According to a typical textbook picture of how volcanoes work, they erupt when magma gushes out as narrow jets from deep inside Earth. However, new research has debunked this widely held belief.
In fact, these narrow jet streams, or mantle plumes, may not even exist.
"Mantle plumes have never had a sound physical or logical basis," Don Anderson of the California Institute of Technology said in a statement.
According to the currently held theory, heat from Earth's core generates narrow jets of hot magma that gush through the mantle and to the surface. While it isn't clear exactly how these jets are created, scientists have long assumed that they exist. Supposedly they are no more than 300 kilometers wide and located almost 3,000 kilometers underground - nearly halfway to the planet's center.
"Much of solid-Earth science for the past 20 years - and large amounts of money - have been spent looking for elusive narrow mantle plumes that wind their way upward through the mantle," Anderson explained.
Instead, researchers behind this latest study - published in the journal Proceedings of the National Academy of Sciences - argue that there are broad upwellings, rather than narrow jets, driving volcanic behavior.
After analyzing global seismic activity, the research team failed to find evidence of mantle plumes, but did discover large, slow, upward-moving chunks of mantle a thousand kilometers wide. Anderson describes their behavior like that of a lava lamp, in which the heat that is transferred upward via jets - like blobs of wax - is balanced by the slower downward motion of cooled, broad, uniform chunks of mantle.
"What's new is incredibly simple: upwellings in the mantle are thousands of kilometers across," Anderson said.

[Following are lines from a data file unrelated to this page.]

DFT results

Calculations on the (10-1) surface plane of Bi2O9Se3 (space group P21/c) (top layer O, then O and 2 Se, from the bulk band edges) with r2SCAN yield a VBM depth below vacuum of 6.8 eV.
With HSE06, we obtain for the (110) surface plane of Mn2S4Sn (space group Cmmm) (top layer a half-occupied layer of MnSn, then 2 S, from the bulk band edges) a VBM depth below vacuum of 6.2 eV.
Calculations on the (10-10) surface of Ba3BiN (space group P63/mmc) (ending in Bi over Ba, from the bulk band edges) with r2SCAN+rVV10 yield a VBM depth below vacuum of 3.3 eV.
With r2SCAN, we obtain for the (11-20) surface of ZnZr(SO4)3 (space group R3c) (ending in 4 O over S and S, from the bulk band edges) a VBM depth below vacuum of 9.8 eV.
Calculations on the (100) surface of Nd2Te3 (space group Pnma) (ending in Te over Nd and Te, from the bulk band edges) with HSE06 (remark: 4f levels left out) yield a VBM depth below vacuum of 5.2 eV.
Calculations on the (11-26) surface plane of S3Sc2 (space group R-3) (top layer 2 S, then ScS, from the bulk band edges) with HSE06 yield a VBM depth below vacuum of 6.2 eV.
Calculations on the (01-12) surface plane of As2Ba3O8 (space group R-3m) (top layer O, then Ba, from the bulk band edges) with HSE06 yield a VBM depth below vacuum of 7.0 eV.
With HSE06, we obtain for the (10-11) surface of calcite-type GaBO3 (space group R-3c) (ending in half a plane of BO over O, from the bulk band edges) a VBM depth below vacuum of 9.1 eV.
Calculations on the (001) surface of AgMg2AlSe4 (space group I-42m) (ending in half a plane of Mg over 2 Se, from the bulk band edges) with HSE06 yield a VBM depth below vacuum of 7.5 eV.
Calculations on the (10-1) surface plane of Ca2LaO6Sb (space group P21/c) (top layer O, then O, O and Ca2LaSb, from the bulk band edges) with HSE06 yield a VBM depth below vacuum of 6.6 eV.
With r2SCAN+rVV10, we obtain for the (0001) surface of YAgTeS (space group R-3m) (ending in S over Y, from the bulk band edges) a VBM depth below vacuum of 5.7 eV.
Calculations on the (201) surface plane of B10Ba2H2Na2O19 (space group C2) (top layer a half-occupied layer of Na2O2, then B, from the bulk band edges) with HSE06 yield a VBM depth below vacuum of 7.2 eV.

DFT results

MACE-MPA-0 (machine-learned potential) run on rock-salt SrS (Fm-3m) finished: V/N = 28 Å3/atom [measured: volume = 27.27 Å³/atom (diffraction)]
SOGGA run on MoMn3S4 (P-43m, No. 215) (remark: doubtful) finished: V/N = 19 Å3/atom
BEEF-vdW run on AlRu7 (P2/m) finished: V/N = 14 Å3/atom
PBEsol run on SrPdNiZn5 (Imm2, No. 44) finished: V/N = 17 Å3/atom
WC run on Y3ZnN (P4/mmm, No. 123) finished: V/N = 20 Å3/atom
r2SCAN run on HfTa3C3Si (R3m) finished: V/N = 13 Å3/atom
PET-OMat-S (machine-learned potential) run on TiWMoCo (Imm2, No. 44), +1% uniaxial strain along [010] finished: V/N = 15 Å3/atom
r2SCAN run on Rb2CoF6 (Fm-3m, No. 225) finished: V/N = 17 Å3/atom [measured: volume = 16.82 Å³/atom (diffraction)]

Within GGA-PBEsol, CrCaF₆ in R3̄m is found to have a ΔEf of -3.0 eV atom⁻¹.
CuAg₇ in Cmmm was studied in PET-MAD-S 1.6 (machine-learned potential), where its ΔEf equals 0.0 eV atom⁻¹.
PtIrCo₆ in P4/mmm was studied in SevenNet-l3i5 (machine-learned potential), where its ΔEf equals 0.0 eV atom⁻¹.
Within MACE-MPA-0+D3(BJ) (machine-learned potential), ZrHf₃O₈ in R3̄m is found to have a ΔEf of -3.7 eV atom⁻¹.
Within SevenNet-l3i5 (machine-learned potential), RhIr₂Fe in I4̄m2 is found to have a ΔEf of 0.0 eV atom⁻¹.
Within HSE, CdAlSbSe in R3m is found to have a ΔEf of -0.6 eV atom⁻¹.
FeLa₂Ge₄ in Amm2 was studied in GGA-PBEsol, where its ΔEf equals -0.6 eV atom⁻¹.
Within WC, ZrBi₂Au₂O₄Se₂ in I4/mmm (remark: doubtful: it includes the strain energy of another functional's geometry) is found to have a ΔEf of -1.3 eV atom⁻¹.
Within N12, Pd₆CrY in P4/mmm (remark: not the ground state; doubtful: it includes the strain energy of another functional's geometry) is found to have a ΔEf of -0.4 eV atom⁻¹.
Au₈Pt₃ in C2/m was studied in GGA-PBEsol, where its ΔEf equals 0.0 eV atom⁻¹.
TiMo₄SSe₉ in P3m1 was studied in rVV10, where its ΔEf equals -0.5 eV atom⁻¹.
Al₄CuNi in P3m1 was studied in GGA-PBEsol, where its ΔEf equals -0.2 eV atom⁻¹.
Zn₄Ag₄Li in I4/mmm was studied in MACE-MPA-0 (machine-learned potential), where its ΔEf equals -0.1 eV atom⁻¹.
Within r²SCAN, YLaAg₂S₄ in I4̄m2 is found to have a ΔEf of -1.6 eV atom⁻¹.
Within GGA-PBEsol, Al₂CaSb in P4/mmm is found to have a ΔEf of -0.3 eV atom⁻¹.
Sc2Ir2Al in Immm was studied in PET-OMat-S (machine-learned potential), where its ΔEf equals -1.0 eV atom⁻¹.
Au2Al2SeTe3 in C2 was studied in SG4, where its ΔEf equals -0.2 eV atom⁻¹.
Within LDA, Ge₃SSeTe in Cm (remark: doubtful: it includes the strain energy of another functional's geometry) is found to have a ΔEf of -0.2 eV atom⁻¹.
cobalt phosphosulfide in P2₁/c was studied in r²SCAN, where its ΔEf equals -0.6 eV atom⁻¹.
Within HSE, Cs2O in R-3m is found to have a ΔEf of -0.9 eV atom⁻¹. In experiments on Cs2O (hexagonal, R-3m), the formation enthalpy is -346 kJ/mol (298 K).
Within PET-OMat-S (machine-learned potential), MnAl₂Mg₂S₆ in C2/m is found to have a ΔEf of -1.1 eV atom⁻¹.
Pd₇Ge₂Si₂ in P3m1 was studied in GGA-PBEsol, where its ΔEf equals -0.5 eV atom⁻¹.
Within LAK, Ni₂GeSe₄ in Fd3̄m (remark: doubtful: it includes the strain energy of another functional's geometry) is found to have a ΔEf of -0.2 eV atom⁻¹.
lithium selenogallate in P4̄m2 was studied in r2SCAN+D4, where its ΔEf equals -1.0 eV atom⁻¹.
MgCu₆Ge in Amm2 was studied in MS-B86bl (remark: doubtful: it includes the strain energy of another functional's geometry), where its ΔEf equals 0.0 eV atom⁻¹.
Zr4Rh4Sb3As in P-43m was studied in LDA (remark: doubtful: it includes the strain energy of another functional's geometry), where its ΔEf equals -1.0 eV atom⁻¹.
CuSrS₂ in P4/mmm was studied in RPA@r2SCAN, where its ΔEf equals -1.3 eV atom⁻¹.
Al₅NiPdSr in Imm2 was studied in LDA (remark: doubtful: it includes the strain energy of another functional's geometry), where its ΔEf equals -0.6 eV atom⁻¹.
InGa₃As₄ in P3m1 was studied in GGA-PBEsol, where its ΔEf equals -0.3 eV atom⁻¹.
Within r²SCAN, In8P3Sb5 in Cm (Cm order with 54% unlike pairs) is found to have a ΔEf of -0.3 eV atom⁻¹.
copper niobium selenide in I4̄2m was studied in PET-OMat-S (machine-learned potential), where its ΔEf equals -0.3 eV atom⁻¹.
Within GGA-PBEsol, Hf2Zr2CrN5 in Immm (spins ferromagnetic) is found to have a ΔEf of -1.7 eV atom⁻¹.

While this may not seem like a huge revelation, it disproves what scientists had long believed about the mechanisms behind a volcanic eruption. What is driving this motion is not heat from the core, but cooling at Earth's surface. This cooling and plate tectonics drives mantle convection, the cooling of the core, and Earth's magnetic field - volcanoes are simply a side effect.
Still, some continue to support the mantle plume theory. Another recent study even claims that this phenomenon can crack continents under certain conditions, contributing to the distribution of land across Earth's oceans that we see today.